Abar and Elizabeth have chosen not to appear in response to the appeal, in person or by counsel or by filing briefs or otherwise.

Although under no duty so to do (see 6 Witkin, Cal. Procedure (2d ed. 1971) Appeal, ss 439-440, pp. 4403-4405), we have elected, ourselves, to independently review the record and apposite law, and otherwise to process the appeal (id.). Having done so we conclude that the appeal is meritorious, and that the preliminary injunction should have been granted as applied to the instant action.

We first observe that an order denying a preliminary injunction is an appealable order. (Code Civ.Proc., s 904.1, subd. (f); Lesser Towers, Inc. v. Roscoe-Ajax Constr. Co., 271 Cal.App.2d 675, 693, 77 Cal.Rptr. 100.)

And we are of the opinion that defendants are parties “aggrieved ” by the order denying the preliminary injunction, and are accordingly entitled to appeal therefrom. (See Code Civ.Proc., s 902.) For doubt would be cast upon the validity of any judgment, order, ruling or stipulation in the action purporting to affect Elizabeth, at a time she may have been unlawfully represented by Abar, and thus in law not represented at all. Any party who feels that he is, or who may be, aggrieved by an otherwise appealable order may appeal therefrom. (Conservatorship of Stewart, 276 Cal.App.2d 211, 215, 80 Cal.Rptr. 738; Garcia v. San Gabriel Ready Mixt, 173 Cal.App.2d 355, 357, 343 P.2d 327; and see 6 Witkin, Cal.Procedure (2d ed. 1971) Appeal, s 119, p. 4117.)

“ ‘The right to practice law not only presupposes in its possessor integrity, legal standing and attainment, but also the exercise of a special privilege, highly personal and partaking of the nature of a public trust. It is manifest that the powers and privileges derived from it may not with propriety be delegated to or exercised by a nonlicensed person.’ ” (McGregor v. State Bar, 24 Cal.2d 283, 288, 148 P.2d 865; Townsend v. The State Bar, 210 Cal. 362, 364, 291 P. 837.)

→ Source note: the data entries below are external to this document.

Monoclinic Cd3Mg3S4Se2 from first principles

This crystal was modelled from Pb3Sn3S4Se2 (C2/m; itself made from PbSnS2 by substitution) by replacing Pb by Cd, then replacing Sn by Mg.

How was it computed?
VASP relaxed the cell in HSE06, with PBE PAW potentials (Mg, S, Se, Cd), a 450 eV cutoff, Gaussian smearing of 0.02 eV, 25% exact exchange screened at 0.2 1/Å, and energies, forces and stresses corrected to twice the k-points along each axis by r2SCAN's change. A copy was also relaxed with r2SCAN (VASP).

Computing times, on virtual CPUs of a shared Intel Xeon server
Method | k-points | One run
HSE06 (VASP) | 3×2×3 | 4 min on 4 CPUs
r2SCAN (VASP) | 7×4×7 | 5.6 min on 4 CPUs
LAK (VASP) | 7×4×7 | 19 min on 2 CPUs
MGGAC (VASP) | 7×4×7 | 8.5 min on 2 CPUs
N12-SX (VASP) | 4×2×4 | 4.8 min on 16 CPUs
One run is the wall time to compute the 12-atom cell from scratch, at fixed geometry with those k-points, plus any analysis of its bands, orbitals and charges, which differs between methods. Semilocal runs correct the energies, forces and stresses of HSE06 (VASP) for a coarse k-mesh, and a single run's time leaves them out.

The formation energy's elemental references include the S8 molecule. The HSE06 k-mesh is coarse, which can put its gap about 0.1 eV off.

Where are the atoms?
data_Cd3Mg3S4Se2
_symmetry_space_group_name_H-M 'C2/m'
_symmetry_Int_Tables_number 12
_cell_length_a 16.696
_cell_length_b 3.826
_cell_length_c 7.674
_cell_angle_alpha 90
_cell_angle_beta 103.27
_cell_angle_gamma 90
loop_
_atom_site_label
_atom_site_fract_x
_atom_site_fract_y
_atom_site_fract_z
S1 0.5032 0 0.2377
S2 0.1635 0 0.0879
Se1 0.1686 0 0.577
Mg1 0 0 0
Mg2 0.661 0 0.317
Cd1 0.3347 0 0.1613
Cd2 0 0 0.5

What does the calculation predict?
Band gap (eV): HSE06 gives 1.81, r2SCAN gives 1.41
Formation energy (eV/atom): HSE06 gives −1.035, r2SCAN gives −1.124
Volume per atom (Å³): HSE06 gives 19.88, r2SCAN gives 19.93

In HSE06 the gap is indirect; the valence edge is mainly Se p. PBEsol in the program VASP disagrees on the band gap, giving 0.82 eV. Local-orbital PBEsol+D3 in the program SIESTA disagrees on the band gap, giving 0.92 eV.

What is known of its stability?
At 0 K, the machine-learned potential MACE-MPA-0+D3(BJ) finds no imaginary vibration in a supercell of 24 atoms.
HfSnGe2O8 (Pmmm)

The starting structure is that of SnO2 (P4_2/mnm), with 1/2 of the Sn replaced by Ge and 1/4 of the Sn replaced by Hf in one ordered arrangement.

r2SCAN: meta-GGA DFT (our DFT code), gave the structure
G0W0@PBEsol: many-body GW (VASP), at the r2SCAN geometry

Computing times, on virtual CPUs of a shared AMD EPYC server
Method | k-points | One run
r2SCAN (our DFT code) | 8×4×4 | 50 s on 1 CPU
r2SCAN+rVV10 (our DFT code) | 8×4×4 | 32 s on 1 CPU
HSE06 (our DFT code) | 5×2×2 | 38 s on 1 CPU
DD-RSH-CAM (our DFT code) | 5×2×2 | 57 s on 1 CPU
G0W0@PBEsol (VASP) | 5×2×2 | not given
evGW0@r2SCAN (VASP) | 3×2×2 | not given
One run is the wall time to compute the 12-atom cell from scratch, at fixed geometry with those k-points, plus any analysis of its bands, orbitals and charges, which differs between methods. One run of DD-RSH-CAM (our DFT code) leaves out the run for its permittivity.

The G0W0@PBEsol gap is rough, as its basis and k-mesh aren't fully converged. For the thermal conductivity, force constants were fitted to randomly displaced supercells, with k-meshes of their own, for the phonons' Boltzmann equation with three-phonon, four-phonon and isotope scattering. The crystal is perfect, ordered and at its 0 K volume, and conduction and scattering by electrons are left out. With r2SCAN or PBEsol, half of about 90 measured crystals came within a fifth and nine in ten within a factor of 2, not counting the softest and most anharmonic, for which no value is given. A random alloy can conduct several times less than an ordered one, and tens of times less if its masses differ widely. A learned potential lacks long-range dipole forces, and is typically 10 to 25% from DFT.

Property | r2SCAN | G0W0@PBEsol
Band gap (eV) | 2.09 | 3.17
Formation energy (eV/atom) | −2.250 | n/a
Volume per atom (Å³) | 10.82 | n/a
Mean lattice thermal conductivity at 300 K (W/(m K)) | 21.7 | n/a

In r2SCAN the gap is direct; the valence edge is mainly O p. In VASP, PBEsol gives a mean lattice thermal conductivity at 300 K of 20.0 W/(m K) (while in our DFT code it gives 16.0 W/(m K)). The self-consistent evGW0@r2SCAN in the program VASP gives a band gap of 3.64 eV. The hybrid DD-RSH-CAM in our DFT code disagrees on the band gap, giving 4.67 eV. Local-orbital PBEsol in the program CP2K disagrees on the band gap, giving 1.22 eV.

At 0 K, r2SCAN finds no imaginary vibration at the zone centre.

The crystal is orthorhombic (Pmmm). Its primitive cell in POSCAR format:
HfSnGe2O8
1.0
3.0448 0 0
0 6.594 0
0 0 6.4649
O Ge Sn Hf
8 2 1 1
Direct
0.5 0.683 0.5
0.5 0.317 0.5
0 0 0.7108
0 0 0.2892
0.5 0.184 0
0.5 0.816 0
0 0.5 0.2085
0 0.5 0.7915
0 0 0
0 0.5 0.5
0.5 0.5 0
0.5 0 0.5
Tetragonal Ga7As6N from first principles

Ga7As6N was derived from Ga7As6Sb (I-4m2; itself made from GaAs by substitution) by replacing Sb by N.

We optimised the atoms and lattice with plane-wave r2SCAN in our DFT code, keeping the symmetry. We then ran the hybrid HSE06 (our DFT code) on the result.

Computing times, on virtual CPUs of a shared AMD EPYC server
Method | k-points | One run
r2SCAN (our DFT code) | 6×6×6 | 2.9 min on 1 CPU
mBEEF (VASP) | 6×6×6 | not given
HSE06 (our DFT code) | 4×4×4 | 1.8 min on 4 CPUs
HISS (our DFT code) | 4×4×4 | 2.2 min on 4 CPUs
One run is the wall time to compute the 14-atom cell from scratch, at fixed geometry with those k-points, plus any analysis of its bands, orbitals and charges, which differs between methods.

For the thermal conductivity, force constants were fitted to randomly displaced supercells, with k-meshes of their own, for the phonons' Boltzmann equation with three-phonon, four-phonon and isotope scattering. The crystal is perfect, ordered and at its 0 K volume, and conduction and scattering by electrons are left out. With r2SCAN or PBEsol, half of about 90 measured crystals came within a fifth and nine in ten within a factor of 2, not counting the softest and most anharmonic, for which no value is given. Heat that tunnels between modes is added, by Wigner's formula. Where vibrations are sensitive to thermal motion, as here, PBEsol has typically come out a sixth too low. A random alloy can conduct several times less than an ordered one, and tens of times less if its masses differ widely. A learned potential lacks long-range dipole forces, and is typically 10 to 25% from DFT.

The crystal is tetragonal (I-4m2). Its primitive cell in extended XYZ format, in Å:
14
Lattice="0 -3.9037 0 -3.9037 0 0 1.9519 -1.9519 -19.0822" pbc="T T T"
Ga 0 -3.904 -5.783
Ga -1.952 -1.952 -8.646
Ga 0 -3.904 -10.436
Ga -1.952 -1.952 -13.299
Ga 0 -3.904 -16.191
Ga 0 0 0
Ga -1.952 -1.952 -2.891
As -1.952 -3.904 -11.869
As 0 -1.952 -14.746
As -1.952 -3.904 -17.637
As -1.952 -3.904 -1.446
As 0 -1.952 -4.336
As -1.952 -3.904 -7.213
N 0 -1.952 -9.541

At 0 K, r2SCAN finds no imaginary vibration at the zone centre.

Property | r2SCAN | HSE06
Band gap (eV) | 0.55 | 0.92
Formation energy (eV/atom) | −0.346 | n/a
Volume per atom (Å³) | 20.77 | n/a
Mean lattice thermal conductivity at 300 K (W/(m K)) | 7.0 | n/a

In r2SCAN the gap is direct; the valence edge is mainly As p; the conduction edge is mainly Ga s and As s. Local-orbital LDA in the program CP2K disagrees on the band gap, giving 0.00 eV. Rev-vdW-DF2 in the program VASP disagrees on the band gap, giving 0.06 eV.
Orthorhombic LiZrCu2Au2 from first principles

LiZrCu2Au2 was modelled from MgZrCu4 (F-43m) by replacing Mg by Li, then replacing 50% of the Cu by Au in an ordered pattern.

How was it computed?
Structure relaxed by r2SCAN in the program VASP. Also run on that structure: the hybrid HSE06 (VASP). Relaxed separately: the machine-learned potential MACE-MPA-0 and MS0 (VASP).

Computing times, on virtual CPUs of a shared Intel Xeon server
Method | k-points | One run
r2SCAN (VASP) | 10×10×10 | not given
r2SCAN (GPAW) | 10×10×10 | 3.3 min on 8 CPUs
rSCAN (VASP) | 10×10×10 | not given
MS0 (VASP) | 10×10×10 | not given
HSE06 (VASP) | 8×8×8 | not given
MACE-MPA-0 | n/a | under 1 s on 1 CPU
One run is the wall time to compute the 6-atom cell from scratch, at fixed geometry with those k-points, plus any analysis of its bands, orbitals and charges, which differs between methods. HSE06 (VASP) takes its exact exchange from every second k-point along each axis.

HSE06 tends to make a metal's bands too wide and its moments too large, so a GGA is often nearer to measurement. MS0 is the first meta-GGA “made simple”. The density of states is a broadened average over interpolated bands, and can be 20% or more from the value at the Fermi level itself.

Where are the atoms?
The crystal is orthorhombic (Imm2). Its primitive cell in extended XYZ format, in Å:
6
Lattice="0 3.5042 3.5042 3.5851 -0.1781 3.6823 3.5851 3.6823 -0.1781" pbc="T T T"
Li 0.055 3.504 3.504
Au 4.476 2.532 4.476
Au 4.476 4.476 2.532
Cu 2.674 2.627 2.627
Cu 2.674 4.381 4.381
Zr 5.364 5.256 5.256

What does the calculation predict?
Property | Method and value
Formation energy (eV/atom) | r2SCAN gives −0.256, MACE-MPA-0 gives −0.228, MS0 gives −0.365
Volume per atom (Å³) | r2SCAN gives 16.17, MACE-MPA-0 gives 16.55, MS0 gives 15.67
Bulk modulus (GPa) | MACE-MPA-0 gives 112
Density of states within 0.4 eV of E_F (states/eV per atom) | r2SCAN gives 0.54, HSE06 gives 0.43, MS0 gives 0.50

It has no band gap in r2SCAN. It has none in HSE06 either.

What is known of its stability?
At 0 K, MACE-MPA-0 finds no imaginary vibration in a supercell of 48 atoms.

Crystal record: MnLi2Sn (Fm-3m)

This crystal was built from MgNi2Sn (Fm-3m) by replacing Ni by Li, then replacing Mg by Mn.

How was it computed?
The geometry is from PBE (GPAW, 550 eV cutoff) under symmetry constraints. Single-point runs followed with LAK (VASP) and the hybrid HSE06 (VASP). Values from the machine-learned potential PET-OMat-S follow a separate relaxation.

Computing times, on virtual CPUs of a shared server
Method | k-points | One run
PBE (GPAW) | 10×10×10 | 79 s on 2 CPUs
LAK (VASP) | 10×10×10 | not given
HSE06 (VASP) | 6×6×6 | not given
PET-OMat-S | n/a | under 1 s on 1 CPU
One run is the wall time to compute the 4-atom cell from scratch, at fixed geometry with those k-points, plus any analysis of its bands, orbitals and charges, which differs between methods.

The density of states is a broadened average over interpolated bands, and can be 20% or more from the value at the Fermi level itself. The formation energy's elemental references include antiferromagnetic fcc Mn. The Fermi velocity is from interpolated bands, which at times puts it 10 to 20% too low. Bulk MnLi2Sn was computed with parallel spins. At its relaxed geometry under PBE, the lower of two antiparallel starts ends within 15 meV per magnetic atom, so the true order is left open.

Where are the atoms?
Cubic, Fm-3m (No. 225), with a = 6.434 Å
Mn 4b (0, 0, 1/2)
Li 8c (1/4, 1/4, 1/4)
Sn 4a (0, 0, 0)

What is known of its stability?
At 0 K, PBE finds no imaginary vibration at the zone centre.

What does the calculation predict?
Property | Method and value
Formation energy (eV/atom) | PBE gives −0.037, PET-OMat-S gives −0.081
Spin moment per atom (μB) | PBE gives 1.08, LAK gives 1.18, HSE06 gives 1.23
Volume per atom (Å³) | PBE gives 16.65, PET-OMat-S gives 16.73
Bulk modulus (GPa) | PET-OMat-S gives 40
Density of states at E_F (states/eV per atom) | PBE gives 0.51, LAK gives 0.32
Shear modulus (GPa) | PET-OMat-S gives 19
Highest phonon at Γ (cm⁻¹) | PBE gives 367, PET-OMat-S gives 359
Mean Fermi velocity (10⁵ m/s) | PBE gives 5.1, LAK gives 6.7

It has no band gap in PBE, and the states at the Fermi level are mainly Mn d. LDA in the program VASP disagrees on the volume per atom, giving 14.81 Å³.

Hf6ZrNbN8 (P3m1)

The starting structure is that of HfN (P6_3/mmc), with 1/8 of the Hf replaced by Nb and 1/8 of the Hf replaced by Zr in one ordered arrangement.

How was it computed?
r2SCAN: meta-GGA DFT (VASP), gave the structure
PET-OMAD-S: machine-learned potential, relaxed for itself
HSE06: hybrid DFT (VASP), at the r2SCAN geometry

Computing times, on virtual CPUs of a shared Intel Xeon server
Method | k-points | One run
r2SCAN (VASP) | 11×11×2 | not given
OFR2 (VASP) | 11×11×2 | not given
r2SCAN+rVV10 (VASP) | 11×11×2 | not given
HSE06 (VASP) | 10×10×2 | not given
PET-OMAD-S | n/a | under 1 s on 1 CPU
PBEsol+DMFT (w2dynamics) | 12×12×2 | 12 min on 8 CPUs
One run is the wall time to compute the 16-atom cell from scratch, at fixed geometry with those k-points, plus any analysis of its bands, orbitals and charges, which differs between methods. HSE06 (VASP) takes its exact exchange from every second k-point along each axis. DMFT's k-points and times are for primitive cells, which can have fewer atoms, and one run covers its bands and all the iterations of its loop.

HSE06 tends to make a metal's bands too wide and its moments too large, so a GGA is often nearer to measurement. The density of states is a broadened average over interpolated bands, and can be 20% or more from the value at the Fermi level itself. The k-mesh alone can make changes of about 3% in the density of states, so its trend here is hardly resolved.

What does the calculation predict?
Property | Method and value
Formation energy (eV/atom) | r2SCAN gives −1.874, PET-OMAD-S gives −1.836
Bulk modulus (GPa) | PET-OMAD-S gives 251
Density of states within 0.4 eV of E_F (states/eV per atom) | r2SCAN gives 0.25, HSE06 gives 0.19

What is known of its stability?
At 0 K, PET-OMAD-S finds no imaginary vibration in a supercell of 64 atoms.

Where are the atoms?
data_Hf6ZrNbN8
_symmetry_space_group_name_H-M 'P3m1'
_symmetry_Int_Tables_number 156
_cell_length_a 3.119
_cell_length_b 3.119
_cell_length_c 21.776
_cell_angle_alpha 90
_cell_angle_beta 90
_cell_angle_gamma 120
loop_
_atom_site_label
_atom_site_fract_x
_atom_site_fract_y
_atom_site_fract_z
N1 0 0 0.0021
N2 0 0 0.1245
N3 0 0 0.2506
N4 0 0 0.3746
N5 0 0 0.4996
N6 0 0 0.6238
N7 0 0 0.7482
N8 0 0 0.8766
Zr1 0.3333 0.6667 0.8128
Nb1 0.3333 0.6667 0.0632
Hf1 0.6667 0.3333 0.1895
Hf2 0.6667 0.3333 0.4376
Hf3 0.3333 0.6667 0.3121
Hf4 0.6667 0.3333 0.6861
Hf5 0.3333 0.6667 0.5619
Hf6 0.6667 0.3333 0.9367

Au5ScS4 (P-1)

This crystal was modelled from Au5BiS4 (P-1) by replacing Bi by As, then replacing As by Sc.

Structure relaxed by r2SCAN in the program VASP. Also run on that structure: G0W0@HSE06 (VASP). Relaxed separately: PBEsol (GPAW).

Computing times, on virtual CPUs of a shared Intel Xeon server
Method | k-points | One run
r2SCAN (VASP) | 9×5×5 | not given
PBEsol (GPAW) | 9×5×5 | 3.9 min on 8 CPUs
HSE06 (VASP) | 5×3×3 | not given
G0W0@HSE06 (VASP) | 4×2×2 | not given
evGW0@r2SCAN (VASP) | 4×2×2 | not given
One run is the wall time to compute the 10-atom cell from scratch, at fixed geometry with those k-points, plus any analysis of its bands, orbitals and charges, which differs between methods.

The G0W0@HSE06 gap is rough, as its basis and k-mesh aren't fully converged. The formation energy's elemental references include the S8 molecule.

Property | Method and value
Band gap (eV) | r2SCAN gives 0.30, G0W0@HSE06 gives 0.86, PBEsol gives 0.00
Formation energy (eV/atom) | r2SCAN gives −0.500, PBEsol gives −0.379
Volume per atom (Å³) | r2SCAN gives 21.13, PBEsol gives 20.36
Harmonic-mean electron mass (m_e) | r2SCAN gives 0.326

In r2SCAN the gap is indirect; the valence edge is mainly Au d and S p. The self-consistent evGW0@r2SCAN in the program VASP gives a band gap of 0.94 eV.

At 0 K, the machine-learned potential PET-MAD-S 1.6 finds no imaginary vibration in a supercell of 20 atoms.

The crystal is triclinic (P-1). Its primitive cell in fractional coordinates:
a, b, c = 4.052, 7.601, 7.207 Å; α, β, γ = 106.27°, 92.69°, 95.91°
S 0.1127 0.2244 0.7892
S 0.8873 0.7756 0.2108
S 0.4628 0.8209 0.7889
S 0.5372 0.1791 0.2111
Au 0 0.5 0
Au 0.2316 0.8144 0.4874
Au 0.7684 0.1856 0.5126
Au 0.4646 0.4968 0.7008
Au 0.5354 0.5032 0.2992
Sc 0 0 0

Sc has 6 S at 2.60 to 2.71 Å.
Monoclinic In8AlGaSb10 from first principles

This crystal was built from In4GaSb5 (Imm2; itself made from GaAl4Sb5 by substitution) by replacing 50% of the Ga by Al in an ordered pattern.

We optimised the atoms and lattice with plane-wave r2SCAN in VASP, keeping the symmetry. We then ran the hybrid HSE06 (VASP) on the result. For comparison we relaxed it with PBE (GPAW).

Computing times, on virtual CPUs of a shared server
Method | k-points | One run
r2SCAN (VASP) | 3×3×3 | not given
r2SCAN (GPAW) | 3×3×3 | 58 min on 8 CPUs
PBE (GPAW) | 3×3×3 | 18 min on 8 CPUs
r2SCAN+D4 (VASP) | 3×3×3 | not given
HSE06 (VASP) | 2×2×2 | not given
One run is the wall time to compute the 20-atom cell from scratch, at fixed geometry with those k-points, plus any analysis of its bands, orbitals and charges, which differs between methods.

data_In8AlGaSb10
_symmetry_space_group_name_H-M 'Cm'
_symmetry_Int_Tables_number 8
_cell_length_a 7.929
_cell_length_b 22.884
_cell_length_c 7.929
_cell_angle_alpha 90
_cell_angle_beta 109.44
_cell_angle_gamma 90
loop_
_atom_site_label
_atom_site_fract_x
_atom_site_fract_y
_atom_site_fract_z
Al1 0.0007 0 0.9991
Ga1 0.5011 0 0.4986
In1 0.0007 0.097 0.4999
In2 0.0002 0.4031 0.9993
In3 0.4992 0.3023 0.0009
In4 0.499 0.1974 0.5009
Sb1 0.6366 0 0.8611
Sb2 0.1387 0 0.3632
Sb3 0.1218 0.0949 0.8783
Sb4 0.1219 0.4054 0.3781
Sb5 0.1217 0.2 0.3782
Sb6 0.1219 0.3001 0.8783

Al has 4 Sb at 2.68 to 2.73 Å; In has 4 Sb at 2.82 to 2.84 Å; Ga has 4 Sb at 2.67 to 2.71 Å.

Method | Band gap (eV) | Formation energy (eV/atom) | Volume per atom (Å³)
r2SCAN | 0.18 | −0.236 | 33.92
HSE06 | 0.50 | n/a | n/a
PBE | 0.00 | −0.134 | 34.79

The r2SCAN gap is so narrow that the bands may be crossed or inverted.

At 0 K, the machine-learned potential MACE-MPA-0+D3(BJ) finds no imaginary vibration in a supercell of 80 atoms.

While any person may represent himself, and his own interests, at law and in legal proceedings: “No person shall practice law (for another) in this State unless he is an active member of the state bar.” (Bus. & Prof.Code, s 6125.) A violation of this statute is a criminal act. (Id., s 6126.)

Nor is Abar who is (as is Elizabeth) a plaintiff of the instant action aided by Code of Civil Procedure section 371, which provides: “If a husband and wife are sued together, each may defend for his or her own right, but if one spouse neglects to defend, the other spouse may defend for that spouse's right also.” Here Abar and Elizabeth are the plaintiff suitors.

Manifestly, Abar should not have been permitted by the superior court to represent Elizabeth in the instant action thus, in doing so, to practice law.

No error is seen in the superior court's ruling insofar as it denied defendants' motion for a preliminary injunction preventing Abar from representing Elizabeth in any action. Moreover, it is doubtful whether defendants are “aggrieved” (see Code Civ.Proc., s 902) as to the propensity, if any, of Abar to conduct himself as he has done here, in other actions. The superior court might reasonably have concluded that such matters would be better handled by appropriate public authority, instead of as an incident to ongoing private litigation such as this.

The order denying the preliminary injunction is reversed; the superior court will take such other and further proceedings as are not inconsistent with the views we have expressed.

ELKINGTON, Associate Justice.

RACANELLI, P. J., and NEWSOM, J., concur.